Below are the first five generated fake products. The random seed ensures that on re-running the code, all product properties, except for ProductId
, remain the same.
{"ProductId":"a3542a50-8345-4a79-9be5-e3f4f02a65c4","Name":"Gorgeous Wooden Shoes","Description":"Expedita et ex rerum aut rerum doloremque dolore voluptatem.","Categories":["Clothing","Baby","Home","Kids"],"Price":702.09}
{"ProductId":"d11a9e73-e144-4592-8962-bb6b3984440b","Name":"Tasty Wooden Keyboard","Description":"Quibusdam ipsum autem nemo qui rerum.","Categories":["Clothing","Books"],"Price":991.88}
{"ProductId":"0a14b155-c4e9-4243-9fb5-921ac05b8995","Name":"Licensed Fresh Car","Description":"Cupiditate enim asperiores eligendi iure iusto cum.","Categories":["Health","Computers","Garden","Beauty"],"Price":170.26}
{"ProductId":"ec9b1609-d1ac-43ab-8075-ad66d1ae7801","Name":"Incredible Metal Shirt","Description":"Hic dicta aut corrupti.","Categories":["Movies","Music","Electronics"],"Price":312.59}
{"ProductId":"e748f88e-6767-4a64-9b1b-0207811d5093","Name":"Awesome Plastic Chips","Description":"Quibusdam eius aut dolor molestiae a ea est rerum quia.","Categories":["Garden","Movies","Health"],"Price":360.86}
Azure Infrastructure Setup
A reliable way to ensure consistent infrastructure setup is by using deployment templates. This commit prepares such a template. It creates a resource group containing an Azure Cosmos DB account. The account has a database, which has a collection with specific settings.

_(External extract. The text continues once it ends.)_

DFT results

We ran r2SCAN on an In atom (neighbours O at 2.12, 2.15, 2.15, 2.27 and 2.38 Å; H at 1.80 Å; nearest metal In at 3.30 Å; 1.8 Å from the defect) at interstitial H (charge -1; as H on metal; nearest metals In at 1.8 Å, In at 1.9 Å, Ga at 2.8 Å, Ga at 3.2 Å and In at 3.5 Å) in amorphous In-Ga oxide (In:Ga = 3:1) (remark: not checked against measurements; a learned potential made the glass; usually not the lowest form at this charge; without the cell's charged background, about 0.2 eV higher per unit of positive charge; with the core hole its sign may differ) and found that its initial-state ΔBE(In 1s) vs. the In mean in the defect-free film is -0.06 eV and its In 1s binding energy shift in the initial-state approximation, relative to the same atom without the defect is -0.31 eV.

When an In atom (with a share of the trapped electrons; neighbours O at 2.17, 2.23, 2.35 and 2.37 Å; nearest metal Ga at 2.71 Å; 1.99 Å from the defect) at an O vacancy (charge 0; the missing O was bonded to 1 In and 2 Ga; nearest metals Ga at 1.7 Å, In at 2.0 Å, Ga at 2.1 Å, Ga at 3.0 Å and Zn at 3.3 Å) in InGaZnO4 (amorphous, quench rate = 270 K/ps) is calculated with r2SCAN (remark: not checked against measurements; a learned potential made the glass; with the core hole its sign may differ), the initial-state ΔBE(In 1s) vs. the In mean in the defect-free film is 0.58 eV and the In 1s binding energy shift in the initial-state approximation, relative to the same atom without the defect is -0.02 eV.

We ran r2SCAN on an In atom (bonded to 5 O; 3.18 Å from the defect) at interstitial H (charge -1; as a hydroxyl; nearest metals Zn at 2.5 Å, Ga at 2.6 Å, In at 2.8 Å, In at 2.9 Å and In at 3.0 Å) in In-Ga-Zn oxide (amorphous, 2:3:1 metal atomic ratio) (remark: not checked against measurements; a learned potential made the glass; metals trap two of the electrons, and in HSE06 such forms are almost never as stable as charge +1; includes a lasting rearrangement of the glass; without the cell's charged background, about 0.2 eV higher per unit of positive charge; with the core hole its sign may differ) and found that its initial-state ΔBE(In 1s) vs. the In mean in the defect-free film is 0.17 eV and its In 1s binding energy shift in the initial-state approximation, relative to the same atom without the defect is 0.17 eV.

We ran r2SCAN on an In atom (bonded to 5 O; 2.69 Å from the defect) at interstitial H (charge -1; as a hydroxyl; nearest metals Zn at 2.3 Å, Zn at 2.3 Å, Zn at 2.5 Å, In at 2.7 Å and In at 3.1 Å) in In-Ga-Zn oxide (amorphous, 4:2:3 metal atomic ratio) (remark: not checked against measurements; a learned potential made the glass; it may ionize in a larger cell; metals trap two of the electrons, and in HSE06 such forms are almost never as stable as charge +1; without the cell's charged background, about 0.2 eV higher per unit of positive charge; with the core hole its sign may differ) and found that its initial-state ΔBE(In 1s) vs. the In mean in the defect-free film is 0.15 eV and its In 1s binding energy shift in the initial-state approximation, relative to the same atom without the defect is 0.19 eV.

The template can be deployed by setting the value of $location
and running the following command:
az deployment sub create --template-file main.bicep --location $location
Here is the infrastructure diagram taken from the VS Code Bicep Visualiser:
Note the DisableRateLimitingResponses
setting on the account, which enables the Server Side Retry
option.
Also, note the enableFreeTier: true
setting and the throughput limit of 1000
on the account. These settings ensure that Cosmos DB remains free.
Lastly, note the throughput limit of 1000
on the collection. The default is 400, which is OK to increase because there are no other collections to share the throughput with.
Data Upload
The first commit adds configurations and establishes a connection to MongoDB. The database and collection names are stored in appsettings.json
, while the connection string is stored as a user secret.
The second commit implements the data upload logic. The implementation inserts data in batches, allowing progress to be tracked using the ShellProgressBar library:
Conclusion
This post demonstrated an example on how to import data into Azure Cosmos DB for MongoDB while staying within the free throughput limits.